The Version superclass is used during data migration. The serialize and deserialize functions are the counterparts to show and read. deriveSerialize is a Template Haskell function which provides functionality similar to deriving (Read, Show).


The Version class


The Version class is very straight-forward. It consists of a single function which returns the Mode (aka, the version) of a datatype.


>
> class Version a where
> mode :: Mode a
> mode = Versioned 0 Nothing
>
> data Mode a = Primitive -- ^ Data layout won't change. Used for types like Int and Char.
> | Versioned (VersionId a) (Maybe (Previous a))
>
> newtype VersionId a = VersionId {unVersion :: Int} deriving (Num,Read,Show,Eq)

There are two categories of datatypes:



  • primitives whose layout will never change, and, hence, will never need to be migrated
  • everything else

The Versioned constructor takes two arguments.

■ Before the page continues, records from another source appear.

First-principles data

| Compound | Symmetry | Functional | Remark | Result |
|---|---|---|---|---|
| ScSe3Tl3 | P2_1/m, monoclinic | r2SCAN+rVV10 | - | Sc–Se nearest-neighbor distance 2.70 angstrom; Tl–Se nearest-neighbor distance 2.98 angstrom |
| GeNiRh | Pnma, orthorhombic | r2SCAN | - | DOS at EF 0.67 per eV per atom |
| Cu4Zn4Zr3 | Immm, orthorhombic | r2SCAN | - | Zr 4d orbital occupancy per atom 3.5; DOS-weighted average of E − EF over occupied Zr 4d states -2.07 eV; Cu 3d orbital occupancy per atom 9.7; DOS-weighted average of E − EF over occupied Cu 3d states -3.31 eV; Zn 3d orbital occupancy per atom 9.9; DOS-weighted average of E − EF over occupied Zn 3d states -7.46 eV |
| CoCrTe4 | P2/m, monoclinic | r2SCAN+rVV10 | - | elastic stiffness constant C44 25.7 GPa; elastic stiffness constant C55 13.3 GPa; elastic stiffness constant C66 14.5 GPa; elastic stiffness constant C15 0.0 GPa; elastic stiffness constant C25 7.4 GPa; elastic stiffness constant C35 -9.3 GPa |
| B2HoNi2 | C2/c, monoclinic | r2SCAN | metallic, and in good metals electrons carry most of the heat | bulk modulus divided by modulus of rigidity 2.37; speed of longitudinal sound waves 5.69 km s⁻¹; transverse speed of sound 2.95 km s⁻¹; average speed of sound 3.31 km s⁻¹; θD 432 K; minimum lattice thermal conductivity 1.2 W m-1 K-1 |
| C15 ErPt2 | - | r2SCAN | - | 400–700 nm absorption cross section per volume of a sphere in water in the small-particle limit 9.7 μm²/μm³; 700–1350 nm absorption cross section per volume of a sphere in water in the small-particle limit 5.7 μm²/μm³ |
| AlHf2N MAX phase | P6_3/mmc, hexagonal | r2SCAN | - | mean net atomic charge of Hf from Bader analysis 1.43 e; mean net atomic charge of Al from Bader analysis -0.88 e; mean net atomic charge of N from Bader analysis -1.97 e |
| Tl2ZnI4 | P21 | r2SCAN+rVV10 | - | effective mass of electrons 0.76 m_0 |
| Mn6Si6Y | P6/mmm, hexagonal | r2SCAN | - | bulk elastic modulus 156 GPa |
| TlLa7Cl12 | R-3 | r2SCAN+rVV10 | - | ΔEf -2.29 eV atom⁻¹ |
| KNa2RhBr6 | R3 | r2SCAN+rVV10 | - | energy above hull (E_hull) 73 meV atom⁻¹; E_coh per atom 3.06 eV atom⁻¹; volumetric mass density 3.81 g/cm³ |
| MgMnO6V2 | Cm, monoclinic | r2SCAN+U | - | density of states effective mass for electrons 18 m_0; effective density of states in the conduction band at 300 K 1.9e+21 per cm³; E(next same-spin CB) − E(lowest CB) 0.05 eV; valence-band hole effective mass 18 m_0; density-of-states mass md* for holes 12 m_0; valence-band effective DOS at 300 K 1e+21 per cm³ |
| Bi3Ga3La10 | P-62m, hexagonal | r2SCAN | - | shortest La–La distance 3.07 angstrom; La–Ga nearest-neighbor distance 3.21 angstrom; La–Bi nearest-neighbor distance 3.24 angstrom |
| UHg2 | P6/mmm | r2SCAN | - | average QTAIM atomic volume of U 23.1 Å3; average QTAIM atomic volume of Hg 24.2 Å3 |
| WSe6ICl6 | P-1 | r2SCAN+U+rVV10 | - | energy above hull (E_hull) 0.0 meV atom⁻¹; volumetric mass density 4.26 g/cm³ |
| Ca4Bi2N | I4/mmm | r2SCAN+rVV10 | - | Ca 3d partial density of states at the Fermi level per eV per Ca atom 0.16; Bi 6s partial density of states at the Fermi level per eV per Bi atom 0.004; Bi 6p partial density of states at the Fermi level per eV per Bi atom 0.85; N 2p partial density of states at the Fermi level per eV per N atom 0.44 |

The first argument is a version number which you increment when you make an change to the data-type. The second argument is an indicator of the previous version of the data-type. The exact details are covered in the next section.

Putting it all together


Let's say we have the following types:


>
> $(deriveAll [''Eq,''Ord,''Read,''Show, ''Default]
> [d|
> data Foo
> = Bar String
> | Baz Beep
>
> data Beep
> = Beep
> |])

The deriveAll template haskell function is similar to the normal haskell deriving clause, except it also has the ability to derive Default instances. Additionally, it always derives Typeable and Data instances even though they are not explicitly listed.


To make the types serializeable we first need to create Version instances.

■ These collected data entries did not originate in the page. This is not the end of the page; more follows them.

- (001)-oriented delta-titanium nitride surface, 10.5 Å thick film: PBEsol work function 2.94 eV; vs experimental value: TiN (Fm-3m): work function 4.7 eV
- (11-20)-oriented AlGaMgO4 surface (space group R3m, #160), 7.9 Å thick film: HSEsol calculated Eg (direct) 3.918 eV
- AlNbN2Br2 (space group Pm, #6), two-dimensional structure, 2 layers thick: HSE06@PBE calculated Eg (direct) 3.288 eV
- (010)-oriented pyrite palladium diselenide surface, 9.5 Å thick film: r²SCAN work function 4.99 eV; vs experimental value: PdSe2 (puckered pentagonal layered, Pbca): work function 4.88 eV (film, 20 layers, Kelvin probe force microscopy)
- MnFe3 (space group P-6m2, #187), neutral Fe vacancy (next to 12 Fe), supercell size: 36 atoms: LDA avg. 1NN radial relaxation around the defect (+ outward, − inward) -0.008 angstrom, maximum host-atom displacement 0.028 angstrom
- (010)-oriented HgP4 surface (space group P2_1/c, #14), 7.8 Å thick film: PBEsol specific surface energy 0.71 J m⁻²
- face-centered cubic gold, neutral O interstitial defect, 27-atom simulation cell, with respect to the elemental phases: r²SCAN (remark: doubtful: it includes the strain energy of another functional's geometry) defect formation enthalpy ΔHf 0.98 eV
- (11-20)-oriented ordered Cd0.75Zn0.25Se surface (space group P3m1, #156), 4.2 Å thick film: PBEsol calculated Eg (direct) 2.251 eV
- indium (In) (space group Im-3m, #229), (110) facet, 5.4 Å thick film: PBE specific surface energy 0.34 J m⁻²; vs experimental value: In (I4/mmm): mean surface energy 0.63 J/m² (generally measured just below melting point)
- rock-salt magnesium selenide, Sb-for-Se substitution, site fraction 1/16: PET-MAD-S 1.6 (machine-learned potential) ΔE_sub 3.59 eV
- ordered Cs0.75Rb0.25F (space group Pm-3m, #221), K-for-Rb substitution, site fraction 1/4: optB88-vdW (remark: doubtful: it includes the strain energy of another functional's geometry) ΔE_sub 0.09 eV
- tantala (Ta2O5) (space group Cmmm, #65), (010) facet, 19.5 Å thick film: PBE electron affinity (EA) 4.60 eV; vs experimental value: Ta2O5 (phase not stated): electron affinity 3.3 eV
- ZrTi3S5O3 (space group Amm2, #38): PBE (remark: doubtful: the cell and its end members may not have kept one structure) ΔH_mix relative to ZrTi3O8 (Cmmm) and ZrTi3S8 (Cmmm) 107.8 meV atom⁻¹
- Ga8Se5TeS2, two-dimensional structure: PBEsol+D3(BJ) directionally averaged hole effective mass (harmonic mean) 0.257 m₀
- ordered Nb3Al0.5In0.5 (space group Pm-3, #200): MACE-MPA-0 (machine-learned potential) E_form -0.11 eV atom⁻¹
- NbPdSi (space group Pnma, #62): PBE calculated band gap 0.00 eV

First-principles data

MACE-MPA-0 (machine-learned potential) predicts that orthorhombic Fe2Mn2Pd3 [Imm2] has a ΔH_f of 0.02 eV per atom.

r2SCAN gives monoclinic C4Nb2Zr3 [C2/m] a ΔH_f of -0.93 eV per atom.

PBEsol gives orthorhombic CuGaMgTi [Pmmm] a ΔH_f of -0.21 eV per atom.

PET-OMat-S (machine-learned potential) predicts that orthorhombic As2Ba2Hg [Cmc2_1] has a ΔH_f of -0.87 eV per atom.

PBEsol predicts that Al7As3P4 [R3m] has a ΔH_f of -0.51 eV per atom.

MACE-MPA-0 (machine-learned potential) predicts that rhombohedral Ce2H4Se [R-3m] has a ΔH_f of -0.94 eV per atom.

> instance Version Beep where
> mode = Versioned 0 Nothing
>
> instance Version Foo where
> mode = Versioned 0 Nothing

We want to indicate that Beep and Foo are non-primative types, so we use the Versioned constructor. Next we specify a version number for the type. It could be anything, but 0 is the most sensible choice. Since there are now previous versions of these types we mark the previous type as Nothing.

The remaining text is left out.